Just to be clear do you want a PR in the dev branch or another specific one? In the second case I'm all for it, in the first I'm not so sure for the following reasons :
- I had to do "real" code change (as opposed to just signature manipulation) to solve some typing errors. They are not ground breaking but I have tried to isolate those in specific commit so that they can be further checked.
- the mypy configuration should be further refined and we should properly spell out our intent for using mypy. I'm thinking for instance of the use of Any which is in some cases the easy way out to resolve typing error but not so helpful.
@VPerrollaz got it, I see the concerns you have there.
Regardless, I think a PR to dev
would be great! Here’s how I think we can make it work.
- We can start with a PR that does not involve code. i.e. first write out the intent for using mypy in a docs page. (Feel free to pick an appropriate place, I don’t have a good idea on this right now.) This one should be closed as fast as soon as it’s ready. A well-written doc that explains the why + how in a way that newcomers can understand would be the best! We can iterate on it over a PR.
- We can then do a second PR that adds the necessary config files to pass the code through mypy checks.
- Following that, we can slowly hack away at satisfying mypy. I know that mypy will probably catch a lot of issues in the codebase. A long-lived branch that merges often from
dev
is appropriate. - Once all of the issues that mypy finds are fixed, we can merge.

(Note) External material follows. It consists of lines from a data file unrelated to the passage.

Relaxed crystal structures

Ba2Ag2WTe5 (R-3m), relaxed in r2SCAN:
{"group": "R-3m", "cell": {"a": 4.546, "c": 56.07}, "sites": [["Ag", "6c", 0, 0, 0.2608], ["Ba", "6c", 0, 0, 0.1269], ["W", "3a", 0, 0, 0], ["Te", "3b", 0, 0, 0.5], ["Te", "6c", 0, 0, 0.3109], ["Te", "6c", 0, 0, 0.4201]]}

Ba2Ag2WTe5 (P-3), relaxed in r2SCAN:
{"group": "P-3", "cell": {"a": 9.799, "c": 23.729}, "sites": [["W", "6g", 0.3001, 0.4886, 0.0054], ["Te", "2d", "1/3", "2/3", 0.0958], ["Te", "6g", 0.0336, 0.2687, 0.0649], ["Te", "6g", 0.4648, 0.3741, 0.0732], ["Ag", "2c", 0, 0, 0.1112], ["Ag", "2d", "2/3", "1/3", 0.1663], ["Ag", "2d", "1/3", "2/3", 0.2169], ["Ag", "6g", 0.8274, 0.6654, 0.2054], ["Te", "2c", 0, 0, 0.233], ["Te", "6g", 0.5019, 0.0024, 0.2391], ["Ba", "2d", "2/3", "1/3", 0.3273], ["Ba", "6g", 0.1664, 0.3324, 0.3245], ["Te", "2d", "1/3", "2/3", 0.412], ["Te", "6g", 0.8341, 0.6684, 0.4127], ["Ba", "1b", 0, 0, 0.5], ["Ba", "3f", 0.5, 0, 0.5]]}

Ba2Ag2WTe5 (P-1), relaxed in r2SCAN:
{"group": "P-1", "cell": {"a": 9.533, "b": 8.858, "c": 31.543, "alpha": 90.37, "beta": 87.68, "gamma": 92.48}, "sites": [["W", "2i", 0.8465, 0.9721, 0.9986], ["W", "2i", 0.0965, 0.7236, 0.9971], ["W", "2i", 0.347, 0.4741, 0.9958], ["W", "2i", 0.5978, 0.2229, 0.9979], ["Te", "2i", 0.9778, 0.0994, 0.0664], ["Te", "2i", 0.2209, 0.8476, 0.0658], ["Te", "2i", 0.4663, 0.5958, 0.0663], ["Te", "2i", 0.7222, 0.3442, 0.0676], ["Te", "2i", 0.8431, 0.7195, 0.0499], ["Te", "2i", 0.0934, 0.4688, 0.0469], ["Te", "2i", 0.3407, 0.2204, 0.047], ["Te", "2i", 0.5902, 0.9685, 0.0485], ["Ag", "2i", 0.5875, 0.2154, 0.1688], ["Ag", "2i", 0.0871, 0.214, 0.1685], ["Ag", "2i", 0.8392, 0.716, 0.1617], ["Ag", "2i", 0.3383, 0.7119, 0.1701], ["Te", "2i", 0.3328, 0.0413, 0.1801], ["Te", "2i", 0.8298, 0.0407, 0.1821], ["Te", "2i", 0.5861, 0.5428, 0.1829], ["Te", "2i", 0.0819, 0.5407, 0.1795], ["Ba", "2i", 0.0701, 0.8708, 0.247], ["Ba", "2i", 0.5713, 0.8726, 0.2483], ["Ba", "2i", 0.3213, 0.3721, 0.2475], ["Ba", "2i", 0.8234, 0.3732, 0.2481], ["Te", "2i", 0.809, 0.7006, 0.3133], ["Te", "2i", 0.3074, 0.6998, 0.3128], ["Te", "2i", 0.0593, 0.1993, 0.3129], ["Te", "2i", 0.5586, 0.201, 0.3131], ["Ba", "2i", 0.5458, 0.529, 0.3784], ["Ba", "2i", 0.0461, 0.5285, 0.3785], ["Ba", "2i", 0.7964, 0.0291, 0.3784], ["Ba", "2i", 0.2961, 0.0286, 0.3783], ["Te", "2i", 0.2854, 0.358, 0.443], ["Te", "2i", 0.7852, 0.3582, 0.443], ["Te", "2i", 0.5355, 0.8582, 0.443], ["Te", "2i", 0.0355, 0.8581, 0.443], ["Ag", "2i", 1.0305, 0.189, 0.4664], ["Ag", "2i", 0.5305, 0.1887, 0.4664], ["Ag", "2i", 0.2806, 0.6889, 0.4664], ["Ag", "2i", 0.7805, 0.689, 0.4663]]}

WTe (P63/m), relaxed in r2SCAN:
{"group": "P6_3/m", "cell": {"a": 9.412, "c": 4.538}, "sites": [["W", "6h", 0.131, 0.1835, 0.25], ["Te", "6h", 0.3918, 0.1131, 0.25]]}

Ba2Ag2WTe5 (P1), relaxed in r2SCAN:
{"group": "P1", "cell": {"a": 9.448, "b": 4.66, "c": 43.247, "alpha": 89.88, "beta": 89.54, "gamma": 90.3}, "sites": [["W", "1a", 0.0344, 0.25, 0.0357], ["W", "1a", 0.8353, 0.2487, 0.9931], ["W", "1a", 0.1042, 0.252, 0.9766], ["W", "1a", 0.9466, 0.7506, 0.9677], ["W", "1a", 0.1482, 0.7518, 0.0101], ["W", "1a", 0.8794, 0.7485, 0.027], ["Te", "1a", 0.3258, 0.2533, 0.0201], ["Te", "1a", 0.7432, 0.2465, 0.0559], ["Te", "1a", 0.9009, 0.2511, 0.9292], ["Te", "1a", 0.6518, 0.7466, 0.9827], ["Te", "1a", 0.2318, 0.753, 0.9465], ["Te", "1a", 0.0892, 0.7498, 0.0743], ["Ba", "1a", 0.7719, 0.7457, 0.1211], ["Te", "1a", 0.5215, 0.2424, 0.149], ["Te", "1a", 1.0108, 0.248, 0.1521], ["Ag", "1a", 0.2675, 0.2381, 0.1855], ["Ag", "1a", 0.7589, 0.242, 0.1893], ["Ag", "1a", 0.4702, 0.7405, 0.1841], ["Ag", "1a", 0.9919, 0.7472, 0.1892], ["Te", "1a", 0.2488, 0.7437, 0.2299], ["Te", "1a", 0.7467, 0.7395, 0.2319], ["Ba", "1a", 0.4976, 0.2411, 0.2587], ["Ba", "1a", 0.9978, 0.242, 0.2586], ["Te", "1a", 0.2451, 0.3336, 0.3224], ["Te", "1a", 0.4961, 0.7401, 0.3223], ["Te", "1a", 0.747, 0.1469, 0.3226], ["Te", "1a", 0.9959, 0.7408, 0.3224], ["Ba", "1a", 0.4939, 0.239, 0.382], ["Ba", "1a", 0.9938, 0.2396, 0.3823], ["Te", "1a", 0.2426, 0.7423, 0.4159], ["Te", "1a", 0.7424, 0.7348, 0.416], ["Ag", "1a", 0.242, 0.2404, 0.4562], ["Ag", "1a", 0.7416, 0.2349, 0.4562], ["Ag", "1a", 0.4903, 0.7349, 0.4559], ["Ag", "1a", 0.9913, 0.7408, 0.4559], ["Te", "1a", 0.49, 0.233, 0.4963], ["Te", "1a", 0.9903, 0.2409, 0.4963], ["Ba", "1a", 0.2388, 0.7365, 0.5303], ["Ba", "1a", 0.7388, 0.736, 0.5297], ["Te", "1a", 0.2368, 0.2354, 0.5893], ["Te", "1a", 0.4886, 0.6343, 0.5892], ["Te", "1a", 0.7365, 0.2347, 0.5892], ["Te", "1a", 0.9845, 0.8358, 0.5892], ["Ba", "1a", 0.2339, 0.7339, 0.649], ["Ba", "1a", 0.7348, 0.7334, 0.6496], ["Te", "1a", 0.4832, 0.2291, 0.6811], ["Te", "1a", 0.9833, 0.2362, 0.6822], ["Ag", "1a", 0.2352, 0.2378, 0.7221], ["Ag", "1a", 0.7284, 0.2307, 0.7227], ["Ag", "1a", 0.4823, 0.7296, 0.7225], ["Ag", "1a", 0.9789, 0.734, 0.723], ["Te", "1a", 0.2311, 0.7374, 0.7618], ["Te", "1a", 0.7277, 0.7284, 0.7623], ["Ba", "1a", 0.4747, 0.2339, 0.7977], ["Ba", "1a", 0.9813, 0.233, 0.7963], ["Te", "1a", 0.2215, 0.3212, 0.8585], ["Te", "1a", 0.473, 0.7333, 0.8578], ["Te", "1a", 0.7291, 0.1384, 0.8537], ["Te", "1a", 0.9807, 0.7301, 0.8559], ["Ba", "1a", 0.5126, 0.2413, 0.9201]]}

Ba2Ag2WTe5 (P-1), relaxed in r2SCAN:
{"group": "P-1", "cell": {"a": 9.407, "b": 4.694, "c": 43.854, "alpha": 86.91, "beta": 92.68, "gamma": 90.08}, "sites": [["W", "2i", 0.0425, 0.233, 0.0339], ["W", "2i", 0.842, 0.2551, 0.9891], ["W", "2i", 0.1148, 0.2623, 0.9763], ["Te", "2i", 0.3344, 0.2396, 0.0224], ["Te", "2i", 0.7544, 0.2242, 0.0499], ["Te", "2i", 0.9094, 0.2864, 0.9272], ["Ag", "2i", 0.1582, 0.1962, 0.1079], ["Ag", "2i", 0.6748, 0.194, 0.111], ["Te", "2i", 0.4231, 0.1824, 0.1404], ["Te", "2i", 0.9235, 0.1734, 0.1473], ["Ba", "2i", 0.1822, 0.6643, 0.1726], ["Ba", "2i", 0.6769, 0.6627, 0.1743], ["Te", "2i", 0.1922, 0.1339, 0.2364], ["Te", "2i", 0.6936, 0.1315, 0.237], ["Te", "2i", 0.4424, 0.7259, 0.2368], ["Te", "2i", 0.9439, 0.5392, 0.2369], ["Ba", "2i", 0.2058, 0.6037, 0.2955], ["Ba", "2i", 0.706, 0.6024, 0.2957], ["Te", "2i", 0.4631, 0.09, 0.3291], ["Te", "2i", 0.9633, 0.0822, 0.3292], ["Ag", "2i", 0.4712, 0.5691, 0.3686], ["Ag", "2i", 0.9716, 0.5634, 0.3687], ["Ag", "2i", 0.2221, 0.0692, 0.3686], ["Ag", "2i", 0.7215, 0.0631, 0.3686], ["Te", "2i", 0.2302, 0.5502, 0.4085], ["Te", "2i", 0.73, 0.542, 0.4084], ["Ba", "2i", 0.4873, 0.0295, 0.4415], ["Ba", "2i", 0.9872, 0.0294, 0.4414], ["Te", "1h", 0.5, 0.5, 0.5], ["Te", "1g", 0, 0.5, 0.5], ["Te", "2i", 0.2495, 0.1023, 0.5]]}

BaAgTe2 (C2/c), relaxed in r2SCAN:
{"group": "C2/c", "cell": {"a": 22.968, "b": 4.796, "c": 9.608, "beta": 102.05}, "sites": [["Ag", "8f", 0.2499, 0.4943, 0.3756], ["Ba", "8f", 0.1123, 0.4995, 0.056], ["Te", "4a", 0, 0, 0], ["Te", "4e", 0, 0.3824, 0.25], ["Te", "8f", 0.1752, 0.0067, 0.8372]]}

BaAgTe2 (P21/c), relaxed in r2SCAN:
{"group": "P2_1/c", "cell": {"a": 11.248, "b": 4.809, "c": 9.63, "beta": 90.13}, "sites": [["Ag", "4e", 0.0001, 0.2254, 0.1182], ["Ba", "4e", 0.2743, 0.7092, 0.1267], ["Te", "4e", 0.1482, 0.2326, 0.3708], ["Te", "4e", 0.4993, 0.1827, 0.1193]]}

Ba2Ag2WTe5 (P-1), relaxed in r2SCAN:
{"group": "P-1", "cell": {"a": 6.929, "b": 6.975, "c": 39.685, "alpha": 93.64, "beta": 90.21, "gamma": 90.1}, "sites": [["W", "2i", 0.0617, 0.9624, 0.0468], ["W", "2i", 0.2602, 0.0715, 0.9935], ["W", "2i", 0.9389, 0.2566, 0.0123], ["Te", "2i", 0.7187, 0.1535, 0.0652], ["Te", "2i", 0.3859, 0.7551, 0.0285], ["Te", "2i", 0.8593, 0.6245, 0.0447], ["Te", "2i", 0.2753, 0.2927, 0.0531], ["Te", "2i", 0.0565, 0.9123, 0.1264], ["Te", "2i", 0.5082, 0.3925, 0.1465], ["Ba", "2i", 0.5433, 0.8776, 0.1271], ["Ba", "2i", 0.0125, 0.409, 0.1275], ["Ag", "2i", 0.2546, 0.1397, 0.1834], ["Ag", "2i", 0.7131, 0.6089, 0.1948], ["Te", "2i", 0.5052, 0.918, 0.2216], ["Te", "2i", 0.013, 0.405, 0.221], ["Ba", "2i", 0.0003, 0.916, 0.2548], ["Ba", "2i", 0.4896, 0.4093, 0.2582], ["Te", "2i", 0.1338, 0.586, 0.3215], ["Te", "2i", 0.3476, 0.0725, 0.3212], ["Te", "2i", 0.8597, 0.2878, 0.3212], ["Te", "2i", 0.6465, 0.7995, 0.3206], ["Ba", "2i", -0.0029, 0.959, 0.3835], ["Ba", "2i", 0.4986, 0.4588, 0.3817], ["Te", "2i", 0.4987, 0.9722, 0.4204], ["Te", "2i", -0.0013, 0.4723, 0.4206], ["Ag", "2i", 0.2515, 0.2339, 0.4603], ["Ag", "2i", 0.752, 0.2392, 0.4604], ["Ag", "2i", 0.2484, 0.7341, 0.4603], ["Ag", "2i", 0.7458, 0.7379, 0.4603], ["Te", "1b", 0, 0, 0.5], ["Te", "1h", 0.5, 0.5, 0.5]]}

Ba2Ag2WTe5 (P1), relaxed in r2SCAN:
{"group": "P1", "cell": {"a": 9.608, "b": 4.681, "c": 44.358, "alpha": 89.98, "beta": 85.28, "gamma": 89.95}, "sites": [["W", "1a", 0.035, 0.25, 0.0331], ["W", "1a", 0.8413, 0.2504, 0.9942], ["W", "1a", 0.107, 0.2501, 0.9744], ["W", "1a", 0.955, 0.7503, 0.968], ["W", "1a", 0.1487, 0.7499, 0.0069], ["W", "1a", 0.883, 0.7503, 0.0266], ["Te", "1a", 0.3221, 0.2496, 0.0142], ["Te", "1a", 0.7468, 0.2504, 0.0566], ["Te", "1a", 0.903, 0.2505, 0.931], ["Te", "1a", 0.6678, 0.7507, 0.9869], ["Te", "1a", 0.2432, 0.7499, 0.9445], ["Te", "1a", 0.087, 0.7498, 0.0701], ["Ba", "1a", 0.7713, 0.7503, 0.1195], ["Te", "1a", 0.5211, 0.2502, 0.1488], ["Te", "1a", 1.0051, 0.25, 0.1471], ["Ag", "1a", 0.2381, 0.2503, 0.1813], ["Ag", "1a", 0.752, 0.2494, 0.1858], ["Ag", "1a", 0.4209, 0.7499, 0.1759], ["Ag", "1a", 0.9836, 0.7501, 0.1839], ["Te", "1a", 0.2182, 0.7536, 0.2252], ["Te", "1a", 0.7274, 0.7473, 0.2263], ["Ba", "1a", 0.4665, 0.2507, 0.2498], ["Ba", "1a", 0.9614, 0.2506, 0.2527], ["Te", "1a", 0.4412, 0.7503, 0.313], ["Te", "1a", 0.9408, 0.7505, 0.3143], ["Te", "1a", 0.1916, 0.3524, 0.3137], ["Te", "1a", 0.69, 0.1482, 0.314], ["Ba", "1a", 0.4187, 0.2501, 0.3715], ["Ba", "1a", 0.9189, 0.2508, 0.3721], ["Te", "1a", 0.1567, 0.7551, 0.4046], ["Te", "1a", 0.6559, 0.7453, 0.4045], ["Ag", "1a", 0.1429, 0.2541, 0.4434], ["Ag", "1a", 0.641, 0.2463, 0.4433], ["Ag", "1a", 0.392, 0.746, 0.4429], ["Ag", "1a", 0.8913, 0.754, 0.4428], ["Te", "1a", 0.3772, 0.2447, 0.4821], ["Te", "1a", 0.8771, 0.255, 0.4819], ["Ba", "1a", 0.1148, 0.7503, 0.5141], ["Ba", "1a", 0.615, 0.7494, 0.5143], ["Te", "1a", 0.0933, 0.2502, 0.5713], ["Te", "1a", 0.5929, 0.2493, 0.5716], ["Te", "1a", 0.3429, 0.6352, 0.572], ["Te", "1a", 0.8429, 0.8643, 0.572], ["Ba", "1a", 0.0709, 0.7499, 0.6294], ["Ba", "1a", 0.5711, 0.7491, 0.6299], ["Te", "1a", 0.0488, 0.2504, 0.6874], ["Te", "1a", 0.5487, 0.2496, 0.6886], ["Te", "1a", 0.7983, 0.6434, 0.6874], ["Te", "1a", 0.3001, 0.8573, 0.687], ["Ba", "1a", 0.5236, 0.7496, 0.7513], ["Ba", "1a", 0.0286, 0.7499, 0.7484], ["Te", "1a", 0.7719, 0.2467, 0.7759], ["Te", "1a", 0.2627, 0.2532, 0.7748], ["Ag", "1a", 0.7518, 0.7503, 0.8198], ["Ag", "1a", 0.2379, 0.7511, 0.8153], ["Ag", "1a", 0.569, 0.2506, 0.8251], ["Ag", "1a", 0.0067, 0.2502, 0.8172], ["Te", "1a", 0.4688, 0.7502, 0.8522], ["Te", "1a", -0.0151, 0.7502, 0.8539], ["Ba", "1a", 0.2187, 0.2501, 0.8816]]}

Ba2Ag2WTe5 (P-1), relaxed in r2SCAN:
{"group": "P-1", "cell": {"a": 6.672, "b": 7.008, "c": 28.881, "alpha": 85.03, "beta": 90.08, "gamma": 89.97}, "sites": [["Ag", "2i", 0.0553, 0.2499, 0.2402], ["Ag", "2i", 0.1151, 0.419, 0.725], ["Ag", "2i", 0.3565, 0.3334, 0.1562], ["Ag", "2i", 0.4837, 0.4354, 0.2475], ["Ba", "2i", 0.2462, 0.9773, 0.0662], ["Ba", "2i", 0.2518, 0.5153, 0.9413], ["Ba", "2i", 0.2922, 0.8952, 0.3184], ["Ba", "2i", 0.2605, 0.0575, 0.8185], ["W", "2i", 0.1761, 0.6238, 0.5028], ["W", "2i", 0.1775, 0.1249, 0.503], ["Te", "2i", 0.0812, 0.3501, 0.5711], ["Te", "2i", 0.0815, 0.8501, 0.5707], ["Te", "2i", 0.2285, 0.4021, 0.3182], ["Te", "2i", 0.2421, 0.9643, 0.19], ["Te", "2i", 0.2102, 0.0583, 0.7015], ["Te", "2i", 0.2495, 0.4775, 0.0652], ["Te", "2i", 0.2379, 0.5495, 0.8198], ["Te", "2i", 0.2531, 0.015, 0.9425], ["Te", "2i", 0.4259, 0.8933, 0.4497], ["Te", "2i", 0.4293, 0.3926, 0.4509]]}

- Following that, we can slowly hack away at satisfying mypy. I know that mypy will probably catch a lot of issues in the codebase. A long-lived branch that merges often from
- If there are more PRs that come in with problems caught, we can ask the PR authors to fix up the relevant pieces along the way, like just sneaking in that piece into the PR.
What do you think? Feel free to correct me if you see issues with the plan!
I may have missed a bit while skimming through, but is the goal to only use this in CI, or to also add to the make
file and/or pre-commit
?
@hectormz I think the very first goal would be to get mypy checks executed on CI.
@ericmjl I think this plan looks very promising, in particular it should minimize the possibility of bad surprises. As for the reasons for using mypy, so far what I see
- some obvious bug catches between function calls (though that is related also to our policy vis-à-vis the use of Any)
- some dubious logic are caught my tracing the variables inside a function
- some kind of documentation/autocompletion information which are "garanteed" relevant thanks to the CI I'm hesitating on the amount of details (or even examples) to provide in the documentation in addition to the place to put them. If you have any thoughts...
@hectormz I think that if we put mypy in CI, adding a make target seems reasonable. I'm not so sure for pre-commit though, it seems more PR related to me.